Czech government orders out two Russian embassy staff

Czech Republic Prime Minister Andrej Babis arrives for a European Union summit meeting in Brussels, Belgium on February 20, 2020. (REUTERS File Photo)

Czech Republic Prime Minister Andrej Babis arrives for a European Union summit meeting in Brussels, Belgium on February 20, 2020. (REUTERS File Photo)

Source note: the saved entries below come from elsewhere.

Simulation summary

lanthana (space group Pnma) by PBEsol => computed minimum direct band gap 2.649 eV; vs expt.: La2O3 (C-form, Ia-3): optical gap = 5.6 eV (film, onset of strong absorption, UV absorption edge)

Calculated properties

Within DFT-PBEsol, ordered Al1.5Ga0.5O3 (space group R3, rhombohedral) (pressure: 4 GPa) is found to have a theoretical smallest direct gap of 5.038 eV. In the lab, Al1.5Ga0.5O3 (alloy, R-3c) shows a band gap of 7.88 eV (film, XPS energy-loss onset).
Within DFT-PBEsol, Al3 As4 B1 (space group Cm, monoclinic) is found to have a hole mass (harmonic mean over directions) of 0.211 m_e.
ordered SnS1.25Se0.75 (space group Cm, monoclinic) ([010] axis strained uniaxially by -3%) was studied in PBE+D3(BJ) (remark: doubtful), where its hole mass (harmonic mean over directions) equals 0.419 m_e.
Within DFT-PBE, LiCu3Al4O8 (space group C2) is found to have a mean electron effective mass of 0.60 electron masses.
Within PBE0, ScAlN2 (space group P3m1) is found to have a theoretical smallest direct gap of 4.978 eV.
Within DFT-r2SCAN, Co1 Pt1 W6 (space group P4/mmm, tetragonal) is found to have a density of states within about 0.2 eV of the Fermi level of 0.754 states/eV per atom, a spin polarisation near the Fermi level of -16.27 % and a largest spin moment on one atom of 1.304 μB.
BaSrRu2O6 (space group Fm-3m) was studied in LAK (remark: doubtful: the cells may be in different spin or electronic states, so their differences needn't come from the stated change), where its volume equals 13.2 Å³ per atom.
Ca1 Mo1 O6 Sr2 (space group Fm-3m, cubic) (pressure: 4 GPa) was studied in DFT-PBEsol (remark: doubtful), where its hole mass (harmonic mean over directions) equals 1.486 m_e.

luzonite-type In0.75Ga0.25As (space group P-43m), nickel interstitial (Ni_i) by r2SCAN+rVV10, against HSE06's band edges -> donor energy level below the bottom of the conduction band 0.10 eV, ionisation energy of the defect's deepest level with respect to the closer band edge 0.10 eV
Zr4ZnN3 (space group P63/mmc), neutral nitrogen-site vacancy (V_N) by r²SCAN -> net moment change per monovacancy (ΔM_vac) 0.00 μ_B
In3AsSe6 (space group Cm) by HSE06 -> calculated direct band gap 1.93 eV, calculated Eg (with SOC) 1.24 eV
GaIr2O6 (space group P321), (10-10) surface by r²SCAN -> work function φ 6.20 eV
InNi4Sc (space group F-43m) by r²SCAN -> enthalpy of formation -0.40 eV atom⁻¹
GdO4N (space group Aem2) by HSE06 -> calculated direct band gap 4.86 eV
monoclinic Nb6C5 by the RPA on formation and cohesion (on r2SCAN's orbitals) -> E_f (RPA) -0.72 eV atom⁻¹, atomisation energy per atom within the random phase approximation (RPA) 7.74 eV atom⁻¹
BiAgTe (space group C2/m) by r2SCAN+rVV10 -> crystallographic density Dx 7.75 g/cm^3, energy above the lowest-energy combination of other phases 163 meV/atom, cohesive energy 2.73 eV atom⁻¹, total DOS at the Fermi energy 0.11 per eV per atom
HgBiCsTe3(010) slab (space group Cmcm) by r2SCAN+rVV10 (remark: may be polar) -> specific surface energy 0.54 J/m^2
ordered MgTe0.75Se0.25 (space group P-4m2) by DD-r2SCANH with spin-orbit coupling -> energy by which the lowest direct gap exceeds the band gap with the DD-r2SCANH functional 0.00 eV
Ni3Tl2F8 (space group R-3m) by r2SCAN+U -> enthalpy of formation -2.16 eV atom⁻¹
Sc2SbS(10-14) slab (space group R-3m) by r2SCAN+rVV10 -> specific surface energy 0.67 J/m^2
Al3Co3Si4 (space group Im-3m) by r²SCAN -> magnetic moment per atom 0.00 μ_B/atom
GaN by r2SCAN+rVV10 -> elastic shear modulus 114 GPa, tensile modulus 287 GPa [experiment: shear modulus 118 GPa, Young's modulus 295 GPa (nanoindentation)]
spinel MoNa2O4(100) slab by r²SCAN -> specific surface energy 0.52 J/m^2
GaCaLiN2 (space group P21/c) by r²SCAN -> average volume per atom 11.7 Å³/atom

{"formula": "gaseous MoCl3(PMe3)⁻", "case": "anion of: trichloro(trimethylphosphine)molybdenum", "xc": "ωB97M-V//ωB97X-D3(BJ)", "2S+1 (ground state)": 5}
{"formula": "gaseous NiCl2(thf)", "case": "thf: tetrahydrofuran", "xc": "ωB97M-V//PBE0-D3(BJ)", "ground-state 2S+1": 3}
{"formula": "gaseous RuO2(OH)", "case": "name: hydroxodioxoruthenium", "xc": "ωB97M-V//ωB97X-D3(BJ)", "2S+1 (ground state)": 2}
{"formula": "gaseous Co(NH2)(chd)⁻", "case": "anion of: amido(1,3-cyclohexadiene)cobalt", "xc": "ωB97M-V//ωB97X-D3(BJ)", "remark": "a ground state's spin is unsure", "2S+1 (ground state)": 4}
{"formula": "gaseous CoCl(CO)⁺", "case": "cation of: carbonylchlorocobalt", "xc": "ωB97M-V//ωB97X-D3(BJ)", "2S+1 (ground state)": 4}
{"formula": "gaseous Mo((CH3)3CNH)Cl3", "xc": "ωB97M-V//ωB97X-D3(BJ)", "multiplicity of the electronic ground state": 3}
{"formula": "gaseous Ru(OAc)⁻", "case": "anion of: (acetato)ruthenium", "xc": "ωB97M-V//ωB97X-D3(BJ)", "2S+1 (ground state)": 5}
{"formula": "gaseous MoCl2(NCMe)⁻", "case": "anion of: (acetonitrile)dichloromolybdenum", "xc": "ωB97M-V//ωB97X-D3(BJ)", "remark": "a ground state's spin is unsure", "2S+1 (ground state)": 4}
DFT results

When tetragonal perovskite barium titanate is calculated with DFT-PBEsol, the a is 3.968 Å, the c is 4.070 Å, the ρ_calc is 6.045 g/cm^3 and the ⟨dNN⟩ is 2.089 Å. Experiment gives BaTiO3 (P4mm) a = 3.996, c = 4.032 Å (tetragonal perovskite, 300 K, powder XRD) and a density of 6.017 g/cm³ (theoretical (fully dense) density).

When a 2D sheet of ordered MoS1.5Te0.5 is calculated with DFT-r2SCAN, the electron affinity χ is 4.08 eV.

We ran DFT (LDA) on ordered AlTe0.5Se0.375S0.125 (space group P3m1) (-3.6% biaxial strain in the (0001) plane, other dimensions held) and found that its computed electronic band gap is 0.61 eV.

We ran DFT-PBE on CoNi3Al4 (space group Pm) and found that its enthalpy of formation is -0.51 eV per atom.

We ran DFT-PBEsol on HfGeO4 (space group P-421m) and found that its a is 4.614 Å, its c is 6.130 Å, its ρ_calc is 8.018 g/cm^3 and its ⟨dNN⟩ is 1.934 Å.

When In2GaYN4 (space group Pm) (at 6 GPa) is calculated with DFT-r2SCAN, the mh* (harmonic average over directions) is 1.752 m_0.

When Ta2NbCN2 (space group Cm) (Cm order with 56% unlike pairs) is calculated with optB88-vdW, the average DOS within approximately ±0.4 eV of the Fermi level is 0.241 states/eV per atom.

We ran DFT-PBEsol on a sheet of TiMoTe4 (+2% uniaxial strain along a shortest lattice vector) and found that its a is 3.344 Å, its b is 6.441 Å, its ⟨dNN⟩ is 2.729 Å, its vertical distance between the top and bottom atoms is 4.154 Å, its shortest Ti–neighbor distance in the first coordination shell is 2.724 Å and its longest center-to-vertex distance in the Ti coordination polyhedron is 3.344 Å.

We ran DFT-PBEsol on Sn3SeTe2 (space group P-3m1) and found that its minimum optical phonon frequency ω_min at the Γ point (imaginary modes negative) is 27.48 cm⁻¹.

We ran DFT-PBE on ordered Ga0.5Al0.5 (space group R-3m) and found that its shear sound speed (polycrystalline) is 1.553 km/s and its θD from the mean sound velocity is 202.3 K.

When Zn3SSe2 (space group I-4m2) is calculated with SevenNet-0 (machine-learned potential), the minimum optical phonon frequency ω_min at the Γ point (imaginary modes negative) is 70.76 cm⁻¹.

We ran vdW-DF-cx on hexagonal-diamond Ge (space group P63/mmc) and found that its elastic stiffness constant C44 is 31.02 GPa, its Poisson's ratio (Voigt–Reuss–Hill average) is 0.233, its Vickers hardness HV from an empirical formula is 6.051 GPa, its vL (polycrystal) is 4.777 km/s, its shear sound speed (polycrystalline) is 2.817 km/s and its θD from the mean sound velocity is 322.7 K. Measurements on Ge (Fd-3m) find a Poisson's ratio of 0.207 (isotropic average of measured elastic constants), a microindentation hardness of 800 kgf/mm² (single crystal) and a longitudinal speed of sound of 5400 m/s, or 5.4 km/s. Measurements on Ge (cubic, Fd-3m) find a transverse speed of sound of 3.207 km/s (0 K). Measurements on Ge (phase not stated) find a Debye temperature of 374 K (low-temperature value).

With r2SCAN meta-GGA, we obtain for a (211)-oriented surface of tetragonal Ga2RuNi (No. 123) (ISPIN = 1) a surface energy of 1.70 J/m².
Calculations on orthorhombic HfCa2O4 (No. 55) with r2SCAN meta-GGA yield a volume of 13.1 Å³ per atom.
Calculations on monoclinic In2ZnGeN4 (No. 7) with r2SCAN+rVV10 yield an energy of formation of -0.25 eV per atom.
With r2SCAN+U (on a learned potential's structures, which DFT didn't relax again where its forces were small, with any size correction from that potential's own relaxations), we obtain for monoclinic VNdO3 (No. 11) a migration barrier for interstitial H in all three directions of 0.566 eV.
Calculations on a (130)-oriented surface of orthorhombic ZnSc3O (No. 63) (slab: large) with BEEF-vdW, on RPBE's structures yield an adsorption energy of H by BEEF-vdW of -1.15 eV.
With HSE06 hybrid DFT, we obtain for orthorhombic AgY2S (No. 63) a calculated band gap of 0.00 eV.
Calculations on trigonal PdCo2Te6 (No. 162) with r2SCAN+rVV10 yield an energy of formation of -0.24 eV per atom.
Calculations on a (20-3)-oriented surface of monoclinic Mo2Mg4O9 (No. 15) with r2SCAN meta-GGA yield a surface energy of 1.10 J/m².
With r2SCAN meta-GGA, we obtain for a (100)-oriented surface of orthorhombic Bi2SeS2 (No. 62) an ionization potential of 5.65 eV.
With r2SCAN meta-GGA, we obtain for chlorine in an interstitial position (Cl_i) in hexagonal CoCN2 (No. 194) (remark: with the framework broken) a binding energy of one added Cl atom of -3.18 eV.
Calculations on Ho2Mn2O7 (Fd-3m) with r2SCAN meta-GGA (remark: 4f moments left out) yield a net moment of 0.55 μB per atom. When Ho2Mn2O7 (Fd-3m) is measured, the saturation moment per atom is 1.127 μB (powder, SQUID saturation magnetisation at 5 K).
Calculations on a neutral nitrogen vacancy (V_N) in rhombohedral Sn2Ti5N3 (No. 166) with r2SCAN meta-GGA yield a change of the net moment by a vacancy of 0.00 μB.
With r2SCAN+rVV10, we obtain for orthorhombic BaKPS4 (No. 62) a density of 2.91 g/cm³, an energy above competing phases of -5 meV/atom and a cohesive energy of 4.12 eV/atom.
With r2SCAN meta-GGA, we obtain for cubic OsV (No. 221) a shear modulus of 142 GPa and a Young's modulus of 367 GPa.
Calculations on a (10-11)-oriented surface of hexagonal Hf5Si3 (No. 193) with r2SCAN meta-GGA yield a surface energy of 2.20 J/m².
Calculations on Na2Mo3Te3O16 (C2) with HSE06 hybrid DFT yield a calculated least direct gap of 3.80 eV. In the lab, Na2Mo3Te3O16 (C2) shows a band gap of 2.95 eV.
Calculations on Ti4GaN2 (P63/mmc) with r2SCAN meta-GGA yield a mean surface energy of the equilibrium shape of 2.137 J/m², a share of the equilibrium shape on its main form of face of 41 %, a flatness of the equilibrium shape of 1, an elongation of the equilibrium shape of 1.24, a sphericity of the equilibrium shape of 0.94 and a formation energy of a 5 nm particle of -1.154 eV per atom.
With r2SCAN+rVV10, at 300 K with vibrations, we obtain for hexagonal Sn3Zr5 (No. 193) a volume at 300 K with vibrations by r2SCAN of 22.73 Å³ per atom.
Calculations on CoSn-type TlPt with r2SCAN meta-GGA yield a density of 15.16 g/cm³, a cohesive energy of 4.03 eV/atom and a states at Fermi level of 0.271 per eV per atom.
With r2SCAN+rVV10, we obtain for CuAlTeSe (Cc) a net moment of 0.00 μB per atom.
With r2SCAN meta-GGA, we obtain for a neutral selenium vacancy (V_Se) in monoclinic CsAsSe3 (No. 4) (Se-rich) a defect formation energy of 0.79 eV.
With r2SCAN meta-GGA, we obtain for orthorhombic Ru2ThB2 (No. 70) a bulk modulus of 202 GPa.
Calculations on cobalt in an interstitial position (Co_i) in n = 3 Ruddlesden–Popper Ti3Sr4O10 with a hydrogen-like model (on r2SCAN's band mass) (remark: a hydrogen-like estimate) yield a defect's donor level, below the conduction-band bottom of 0.00 eV.
With r2SCAN meta-GGA, we obtain for orthorhombic MnYO3 (No. 62) a lowest optical vibration at Γ of 101 cm⁻¹.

Computed values

MS-B86bl predicts that Ti substituting for Si in Ta2Si [I4/mcm] (1 in 8) (remark: doubtful: it includes the strain energy of another functional's geometry) has a substitution energy of 3.0 eV.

a-InGaZnO₄ (low density, 5.24 g/cc), O atom (neighbours Ga at 1.82 Å (which has 4 O), Ga at 1.85 Å (4 O), Ga at 2.01 Å (4 O); 2.6 Å from the defect) at interstitial H (charge -1; as H on metal; nearest metals Ga at 1.6 Å, In at 2.7 Å, Ga at 2.7 Å, Ga at 2.9 Å and Zn at 2.9 Å) / LAK on r2SCAN geometries (remark: such values missed their lab check; a learned potential made the glass; usually not the lowest form at this charge) / NQCC C_Q for ¹⁷O: 4.79 MHz / quadrupolar asymmetry parameter ηQ: 0.70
Simulation summary

| Formula | Symmetry | System | Theory | Remark | Atomic volume [Å3/atom] | measured |
|---|---|---|---|---|---|---|
| Ti3TaNb4Ru8 | P4mm | at 4 GPa | PET-OMat-S (machine-learned potential) | - | 15 | - |
| TiTaO₄ | Cmmm | pressure: 2.5 GPa | SevenNet-l3i5 (machine-learned potential) | - | 11 | - |
| Al₃GaN₄ | Pm3̄m | pressure: 8 GPa | revPBE | - | 9 | - |
| Ta₃Nb₃CN₂ | P3m1 | -1.5% biaxial strain parallel to (0001) | GGA-PBEsol | - | 13 | - |
| ScZr₂C₃ | I4/mmm | +4.5% biaxial strain parallel to (110) | LDA | - | 13 | - |
| AlGe2TaO6 | Fm-3m | - | SevenNet-l3i5 (machine-learned potential) | - | 11 | - |
| Ni2InSb | Pmn21 | -4.5% uniaxial strain along [001] | CHGNet 0.3.0 (machine-learned potential) | - | 17 | - |
| HfZr2O6 | C2 | -1.2% uniaxial strain along [100] | GGA-PBE | - | 25 | - |
| PbTiO₂Te | P4/mmm | - | LDA | - | 18 | - |
| NbO₂ | C2/m | - | PET-OMAD-S (machine-learned potential) | doubtful: it relaxed to a cell whose proportions differ from the given one's by over 8% | 13 | NbO2 (I41/a): volume = 11.59 Å³/atom (diffraction) |
| Li₃Bi | P6₃/mmc | - | vdW-DF2 | - | 22 | - |
| In₂AlGaN₄ | Cm | - | MS2 | doubtful: the cell isn't fully relaxed | 13 | - |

When TlHfS2Cl (P21/m) (+3% uniaxial strain along [010], other dimensions held) is calculated with PBEsol (remark: doubtful), the static k value is 26.2.
When monoclinic ordered Mg$_{0.5}$Zn$_{0.5}$PbBr$_{4}$ (C2/m) (under uniaxial strain of -4.5% in the [010] direction) is calculated with PET-MAD-S 1.6+D3(BJ) (machine-learned potential), the energy relative to the unstrained structure is 9.139 meV per atom and the tension-positive uniaxial stress is -2.210 GPa.
We ran r²SCAN+rVV10 on monoclinic SnAg$_{3}$F$_{7}$ (Cm) and found that its effective mass of electrons is 0.49 m_0.
We ran PBEsol on FePdRhGe (F-43m) and found that its lowest optical-branch frequency at the BZ center (negative for an imaginary mode) is 90.77 cm⁻¹.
Computed values

r2SCAN+rVV10 run on film of Bi₄Se₃ (0001) on InF₃ (01-12) (remark: this method failed a lab check: work of separation) finished: work of separation = 0.294 J/m²
r2SCAN+rVV10 with HSE06 band edges run on MgO (100) contacted by LuRh₂ (110) (remark: this method failed a lab check: a barrier's change between two metals on one substrate) finished: electron barrier = 2.25 eV, hole barrier = 4.44 eV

PRAGUE, June 5 (Reuters): The Czech government has declared two staff at the Russian Embassy in Prague as persona non grata and ordered them to leave, Prime Minister Andrej Babis said on Friday.

 

He said the decision came after what he called infighting among Russian embassy personnel that led to false allegations about a planned Russian assault on three Czech politicians.

 

"The entire case came to being as a result of internal feuding among workers at the embassy...with one of them sending made-up information to our (counterintelligence service) about a planned attack on Czech politicians," Babis said in a statement carried live on television.

 

"We are interested in having good relations with all countries, but we are a sovereign state and such actions are unacceptable on our territory."

 

Three politicians including the mayor of Prague were given police protection after reports that a Russian man who could be a threat to them arrived to Prague.

 

The Russian Embassy denounced the decision announced by Babis as a "fabricated provocation".

 

"This unfriendly act, based since the beginning on unfounded allegations in the media, attests to Prague's lack of interest in normalising Russian-Czech relations, which have deteriorated lately and this has not been our fault," it said in a statement.

 

Russia's RIA news agency cited Vladimir Dzhabarov, a senior Russian lawmaker, as saying Russia would respond in kind.

 

Czech President Milos Zeman has warm personal ties with Moscow but the European Union country's overall relations with Russia have turned icy amidst several politically charged rows.

 

Prague City Hall angered Moscow earlier this year when it renamed a square outside the Russian Embassy after murdered Russian politician Boris Nemtsov, a prominent opponent of Russian President Vladimir Putin.

 

Another flap occurred when authorities in a Prague district took down a statue of Soviet World War Two Marshal Ivan Konev that dated to the Communist era of former Czechoslovakia.